Numerous codes of ethics have been developed that are aimed first at tourists and second at the tourist industry as a result of a growing concern over alleged irresponsible practices by tourists, the tourist industry, and governments. These codes generally address ethical principles focusing on a sense of responsibility (WTO, 1999). Table 1 and 2 shows a summary of the recommended guidelines for the tourism industry.

Guidelines for the industry

Aid meaningful interactions between tourism destinations and tourists and respond to the special travel needs of diverse population groups.

Strengthen and improve landscape character, sense of place, community identity, and benefits flowing to the community as a result of tourism.

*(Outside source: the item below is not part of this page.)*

Computed values

At the r2SCAN+rVV10 level, Zr2ZnIn3 (I-4m2, No. 119) shows an enthalpy of formation of -0.40 eV/atom. According to PBEsol, with HSE06's band energies, ilmenite-type cadmium metagermanate has an acoustic-phonon share of the inverse hole mobility 1/μh (nearest 5%) of 0.00 %, a momentum scattering time of holes of 5 fs, a μh along c (tetragonal, trigonal or hexagonal) of 3 cm² V⁻¹ s⁻¹, a hole mobility μh along the most favorable axis, calculated with full matrix elements of 3 cm² V⁻¹ s⁻¹, a p-type Seebeck coefficient magnitude predicted by that model for 10¹⁸ carriers/cm³ of 750 μV K⁻¹ and a m*_DOS,h (HSE06 bands) of 13.90 m_e. At the derived from AMSET without the carriers' screening of phonons (r2SCAN's bands fitted to HSE06's, with spin-orbit coupling), and from the phonons' Boltzmann equation (r2SCAN+rVV10) level, ZrGe2O6 (P42/mnm, No. 136) (temperature: 900, bands: hse06, carriers: holes, doping: 19) shows a figure of merit zT at 900 K and optimal hole doping, with κl scaled from its 300 K value of 0.050. At the Meep, on r2SCAN+rVV10 level, antimony (Sb) (Im-3m, No. 229) shows a wire-grid polarizer extinction ratio at 193 nm of 7.3 dB and a transmittance of the wire-grid polariser at a wavelength of 193 nm of 28 %. At the DFT (PBEsol) level, stannite-type Cu2HgSnTe4 shows a volume per atom of 29.5 A^3/atom. According to hybrid DFT (HSE06), YCu2ScTe4 (P2/m, No. 10) has a theoretical energy band gap of 0.73 eV. At the r2SCAN+rVV10 level, CdZn2Te3 (Imm2, No. 44) (temperature: 300) shows a κph ∥ c (300 K, BTE, r2SCAN) of 6.99 W m⁻¹ K⁻¹. According to DFT (r2SCAN), monoclinic rubidium tantalate (C2/m, No. 12) has a modulus of elasticity in shear of 29 GPa and a Young's modulus of elasticity of 78 GPa. At the DFT (r2SCAN) level, Zr5AlPb3 (P63/mcm) shows a density of 9.15 g/cm3, a formation energy with respect to competing phases of -26 meV/atom, a cohesive energy Ec of 4.95 eV/atom and a total density of states (TDOS) at EF of 0.64 per eV per atom. According to a photodiode's simulation (drift-diffusion, with HSE06's gap and AMSET on r2SCAN's bands), orthorhombic lanthanum scandate (Pnma, No. 62) has a bandwidth (BW) as a photodiode of 1.43 GHz, a bandwidth-efficiency product of 1.43 GHz, a saturation photocurrent density of 358.2 A/cm² and a QE at 193 nm of 100 %. At the DFT (r2SCAN) level, TaNb2C2 (R-3m) shows a modulus of elasticity in shear of 148 GPa and a Young's modulus of elasticity of 373 GPa. According to DFT (r2SCAN), CaTh4Bi5 (Immm, No. 71) has a bulk modulus B of 65 GPa. At the a learned potential, harmonic, on a structure that the potential relaxed and DFT didn't level, AgPbI3 (Cmc21, No. 36) shows a minimum optical mode frequency at Γ from a machine-learning force field (MLFF, imaginary modes negative) of 17 cm⁻¹, a maximum phonon frequency at Γ from a machine-learned interatomic potential (no NAC) of 128 cm⁻¹, a minimum phonon frequency over cell-doubling q-points with a machine-learned interatomic potential (negative values denote imaginary frequencies) of 4 cm⁻¹, a wavenumber of the largest imaginary mode from a machine-learned force field (written as negative, 0 if absent) of 0 cm⁻¹, a maximum phonon frequency (machine-learning potential) of 133 cm⁻¹ and an average vibrational frequency calculated with a machine-learned force field of 69 cm⁻¹. At the DFT (r2SCAN) level, potassium triiodide (KI3) (Pnma, No. 62) shows a density of 4.03 g/cm3, a formation energy with respect to competing phases of -8 meV/atom and a cohesive energy Ec of 2.03 eV/atom. At the AMSET without the carriers' screening of phonons (r2SCAN's bands fitted to HSE06's, with spin-orbit coupling) level, Ba2GeP2 (P21/c, No. 14) shows a Fröhlich scattering fraction for electrons in the impurity-free crystal at 600 K of 95 %, an AMSET n-type PF_best/PF_worst at 600 K and the optimal doping for the best axis of 10.8, a maximum n-type power factor along the best axis at 600 K (AMSET) of 15.8 μW/(cm K²), an AMSET n-type conductivity at 600 K for n = 10¹⁹ cm⁻³ of 22 S/cm and an electron mobility at n = 10¹⁹ cm⁻³ and 600 K (AMSET) of 14 cm² V⁻¹ s⁻¹. According to isotropic Eliashberg theory in r2SCAN, ZrNb2C3 (P-3m1, No. 164) (spin-orbit: if heavy) has an isotropic Eliashberg Tc of 8.4 K. At the DFT (r2SCAN) level, K2CaP2O6 (R-3m, No. 166) shows a volume per atom of 15.1 A^3/atom. According to DFT (r2SCAN), Mn3Co4Ge (I4/mmm, No. 139) has an enthalpy of formation of -0.19 eV/atom. At the r2SCAN+rVV10 level, TlCa4O5 (I4/m, No. 87) shows a bulk modulus B of 116 GPa. At the DFT (r2SCAN) level, W3Mn2 (P4/mmm, No. 123) shows a largest local moment of 2.46 Bohr magnetons, a magnetisation μ0M of 0.47 T, a spin polarization ratio at the Fermi energy (absolute value) of 59 % and an E(lowest non-FM order) − E(FM) of 25 meV per magnetic atom. At the an optimally tuned hybrid (PBE-based, with a spin-orbit correction) level, ordered Mg0.25Zn0.75S (P-43m, No. 215) shows a theoretical difference between the minimum direct gap and the fundamental gap with the optimally tuned hybrid functional of 0.00 eV. At the HSE06+D3 level, AgScS2 (R3m, No. 160) shows a static k value of 14.8. According to r2SCAN+U, with HSE06's ε∞, pseudobrookite ferric titanate has a static k value of 22.4. According to DFT (r2SCAN), the (10-11) surface of ordered Mg0.75Cd0.25Rh (R-3m, No. 166) has a surface energy γ of 1.73 J m-2.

Protect and enhance natural, historic, cultural and aesthetic resources as a legacy for present and future generations.

Encourage tourism research and education which lay emphasis on ethics, heritage preservation, and the tourism destination; and the required information to ensure the economic, social, cultural and environmental sustainability of tourism.

Promote greater public awareness of the economic, social, cultural, and environmental significance of tourism.

Table 1: Guidelines for Tourism Industry

(Tourism Industry Association of Canada, 2005).

Guiding Principles for Economic Responsibility

  • Considering the opportunity costs of tourism for local communities; maintaining and encouraging economic diversity.
  • Maximising local economic benefits by increasing linkages and reducing leakages
  • Ensure communities are involved in tourism.
  • Considering co-operative advertising, marketing and the promotion of new and emerging products.
  • Recruit and employ staff in an equitable and transparent manner and maximise the proportion of staff employed from the local community.
  • Guiding Principles for Social Responsibility
  • Involve the local community in planning and decision-making.
  • Identify and monitor potential adverse social impacts of tourism and minimise them.
  • Maintain and encourage social and cultural diversity.
  • Be sensitive to the host culture; respecting and developing local heritage.
  • Guiding Principles for Environmental Responsibility
  • Follow best practise guidelines on the design, planning and construction of buildings and associated infrastructure to minimise environmental impacts.
  • Use local materials appropriately.
  • Avoid damaging the environmental quality of the enterprise’s neighbourhood by noise or light pollution.
  • Use local resources sustainably.
  • Maintain and encourage natural diversity.

Table 2: Responsible Tourism Guidelines for the South African Tourism Industry

(Spenceley, 2001)


Responsible tourism is rising as new ideas which aim to push the mainstream tourism industry. Model projects and successful multi-stakeholder ideas, are also beginning to grow (UNEP 2000). These few examples perhaps prove that tourism has the potential to meet many of the objectives of sustainable development such as renewal of economies, supporting local communities, protecting the environment and even generate cost savings and efficiency gains for tourism companies. Promotion of responsible tourism, through the development of policies, awareness-raising schemes, local participation, guidelines for good practice and actual implementation remain essential goals (WTO, 1999). Responsible tourism should aim to directly support poverty eradication and sustainable production and consumption. Making progress on a larger scale will be an appropriate balancing act and will require a massive turn around in approach from the whole Travel and Tourism industry nevertheless it is an approach that obviously requires support from all stakeholders interested and involved in the industry (UNEP, 2000).

Tearfund (2001) highlights that ethics in tourism is an issue of concern in most countries. As the public have more free time available and more money to spend on leisure, and as a rising number of people travel to developing countries, they will want to make certain that their holiday will benefit, and not deter, the local people, environment, customs and heritage.